The Secret Of Scalability

I define scalable and non-scalable workplaces as follows:

Non-Scalable Workplaces are workplaces where reward is correlated with work/effort.

In Scalable Workplaces, no such correlation exists.

Non Scalable Safety

If Lucy performs exceptionally well, she gets promoted. If she’ll stop working, she will be fired. Michael gets paid by the hour. There is a limit on the amount of hours he can work in a month, and there’s also a limit on the amount he can charge for an hour’s work (even if it is a high limit). Both these cases roughly translate to:

Pay = Work x Time

This equation brings us to the conclusion that although you can be wealthy, if your hourly rate is good, these jobs will not make you filthy rich. To become filthy rich, like Bill Gates, Warren Buffett and Carlos Slim Helú, you must play the scalable game.

The Scalable Game

Ragga and David represent the scalable game.

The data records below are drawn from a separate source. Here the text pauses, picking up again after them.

Calculated properties

We ran DFT-r2SCAN on the (101) surface of ZrNi2Si2 (I4/mmm) (ending in half a plane of Zr over Ni) and found that its Δz of surface Zr (positive away from the slab center) is -0.37 Å.
We ran DFT-r2SCAN on the (001) surface plane of dysprosium molybdenum silicide Dy$_2$Mo$_3$Si$_4$ (P2$_1$/c, monoclinic) (a half layer of Mo termination above Dy) and found that its Δz of surface Mo (positive away from the slab center) is -0.31 Å.
We ran r2SCAN+U on the (101) surface plane of calcium ferrite (CaFe$_2$O$_4$) (O (out of FeO) termination above O, Fe (out of FeO) and Ca) and found that its Δz of surface O (positive away from the slab center) is -0.23 Å.
We ran DFT-r2SCAN on the (20$\bar{1}$) surface plane of gallium vanadate (GaVO$_4$) (C2/m, monoclinic) (O termination above V and O) and found that its Δz of surface O (positive away from the slab center) is 0.16 Å.
When the (221) surface of SrAlB3O7 (Cmme) (ending in half a plane of O over half a plane of O and BO) is calculated with DFT-r2SCAN, the Δz of surface O (positive away from the slab center) is 0.12 Å.
When the (100) surface plane of barium praseodymium nickel oxide BaPr$_2$NiO$_5$ (Immm, orthorhombic) (BaPr$_2$NiO$_5$ termination above BaPr$_2$NiO$_5$) is calculated with r2SCAN+U, the Δz of surface Pr (positive away from the slab center) is -0.03 Å, the Δz of surface Ba (positive away from the slab center) is -0.45 Å and the Δz of surface Ni (positive away from the slab center) is -0.05 Å.
We ran DFT-r2SCAN on the (111) surface of L12 MgAg3 (Pm-3m) (ending in MgAg3 over MgAg3) and found that its Δz of surface Mg (positive away from the slab center) is 0.06 Å and its Δz of surface Ag (positive away from the slab center) is -0.05 Å.
When the (100) surface plane of orthorhombic calcium titanate (2 O termination above Ca) is calculated with DFT-r2SCAN, the Δz of surface O (positive away from the slab center) is -0.21 Å.
We ran DFT-r2SCAN on the (010) surface plane of AgAlSeS (Cc, monoclinic) (S termination above Al) and found that its Δz of surface S (positive away from the slab center) is 0.29 Å.
We ran DFT-r2SCAN on the (100) surface of BaMg4Sn2 (P42/mnm) (ending in Sn over Mg) and found that its Δz of surface Sn (positive away from the slab center) is -0.21 Å.
When the (100) surface plane of LuAP (LuAlO$_3$) (Pnma, orthorhombic) (2 O termination above Lu) is calculated with DFT-r2SCAN, the Δz of surface O (positive away from the slab center) is -0.18 Å.
When the (10$\bar{1}$4) surface plane of lanthanum copper oxide LaCuO$_3$ (R$\bar{3}$c, rhombohedral) (O termination above LaCuO) is calculated with DFT-r2SCAN, the Δz of surface O (positive away from the slab center) is -0.23 Å.
We ran DFT-r2SCAN on the (100) surface plane of A15 vanadium-gallium (a half layer of V termination above V$_2$Ga) and found that its Δz of surface V (positive away from the slab center) is -0.04 Å.
When the (110) surface plane of cobalt aluminum boride Co$_3$Al$_2$B$_2$ (Cmmm, orthorhombic) (Al termination above B) is calculated with DFT-r2SCAN, the Δz of surface Al (positive away from the slab center) is -0.08 Å.
When the (001) surface plane of niobium iron arsenide NbFeAs (Pnma, orthorhombic) (Fe termination above As) is calculated with DFT-r2SCAN, the Δz of surface Fe (positive away from the slab center) is -0.15 Å.
We ran r2SCAN+rVV10 on the (001) surface plane of manganese aluminum telluride MnAl$_2$Te$_4$ (I$\bar{4}$2m, tetragonal) (a half layer of Mn termination above 2 Te) and found that its Δz of surface Mn (positive away from the slab center) is -2.77 Å.
We ran DFT-r2SCAN on the (100) surface plane of tetragonal pentamolybdenum trisilicide (Mo termination above Si) and found that its Δz of surface Mo (positive away from the slab center) is -0.37 Å.
We ran DFT-r2SCAN on the (110) surface plane of L12 Ni$_3$Ge (a half layer of NiGe termination above 2 Ni) and found that its Δz of surface Ni (positive away from the slab center) is -0.10 Å and its Δz of surface Ge (positive away from the slab center) is -0.12 Å.
We ran DFT-r2SCAN on the (010) surface of Mn3B (Cmcm) (ending in Mn over 2 Mn) and found that its Δz of surface Mn (positive away from the slab center) is 0.00 Å.
We ran DFT-r2SCAN on the (111) surface plane of strontium molybdenum nitride Sr$_5$Mo$_2$N$_7$ (P$\bar{1}$, triclinic) (Sr termination above Sr and N) (remark: The ionisation energy lies outside the usual range, so it may be wrong) and found that its Δz of surface Sr (positive away from the slab center) is -0.49 Å.
When the (100) surface plane of samarium chromium boride SmCrB$_4$ (Pbam, orthorhombic) (B termination above B and SmCrB) is calculated with DFT-r2SCAN, the Δz of surface B (positive away from the slab center) is -0.36 Å.
We ran DFT-r2SCAN on the (100) surface plane of Y$_6$Ru$_2$In intermetallic (Immm, orthorhombic) (Y termination above Y and Y$_2$Ru$_2$In) and found that its Δz of surface Y (positive away from the slab center) is -0.33 Å.
When the (100) surface plane of cesium tetrabromozincate (Cs$_2$ZnBr$_4$) (Pnma, orthorhombic) (Cs termination above 2 Br, Br, Zn and Cs) is calculated with r2SCAN+rVV10, the Δz of surface Cs (positive away from the slab center) is 0.01 Å.
We ran DFT-r2SCAN on the (101) surface plane of Mn$_3$GeC (I4/mcm, tetragonal) (a half layer of C termination above Mn) and found that its Δz of surface C (positive away from the slab center) is -0.26 Å.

Ragga put a lot of effort into his iPhone application, but the amount of his success is not directly correlated to amount of effort he has put. In fact, an external effect was the biggest driver of his success. The dating application became so wide-spread, that he could work less and still make more. It was just as likely that he would not make even enough to cover the rent on his apartment. David made a large sum of money in one day. In that day he could have lost his entire savings, or gain an untold fortune.

In the scalable game, the profit equation is roughly:

Profit = Risk x Reward

where risk is always random, and sometimes the reward is, too. And neither is limited by the bell curve.

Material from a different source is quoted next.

DFT results

* CoPt2Al4 (space group R-3m): MACE-MPA-0 (machine-learned potential) lowest optical phonon at the zone centre (negative if imaginary) 71.47 cm⁻¹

Mediocristan and Extremistan

There are two countries we are dealing with: Mediocristan and Extremistan.

Mediocristan is where most of us live. It is ruled by the bell curve. Most people’s heights and weights fall within a boundary. So do the salaries of the same profession. It is just as rare to find a taxi driver making $5000 an hour as it is to find a 10ft tall man. Pay is a function of work and time, both limited resources.

Extremistan is the land of information. Information is not bound to the rules of matter. It multiplies almost without effort. In fact, the less effort it takes to multiply information, the more extreme Exteremistan becomes. When software has direct access to the stock market, fluctuations in get amplified. When a book becomes a bestseller, it sells tenfold more than the second book on the list.

Living in Extremistan is a gamble, a winner-take-all game. If you control information that turns out to be valuable, like the copyrights to a popular video clip, you can make a big profit. If your information turns out to be worthless, you get nothing.

Entrepreneurs live in  Extremistan

Will work for milk & cookiesStartup founders live in Extremistan. By starting our own technology company, we accept the risk of losing everything for the small chance at fame and fortune. We do it for various reasons, which may have nothing to do with neither fame nor fortune, but we take the risk nonetheless.

It is important to understand that in Extremistan, there is a great deal of randomness and unpredictability. The market is complex and changes all the time, and the rewards are often spread unevenly. Chances are you will not become a billionaire. Chances are you will not be followed by a million users on Twitter. Chances are you will not succeed. But you might, if you are lucky.

In fact, Extremistan it is such an arbitrary place, that I’d suggest not living there. Our brains are not fit for such a place. Live in Mediocristan. It is safer there. And when you do, choose a profession with good return on your time. Be a lawyer or a doctor. If nothing else, it’ll make you mother proud.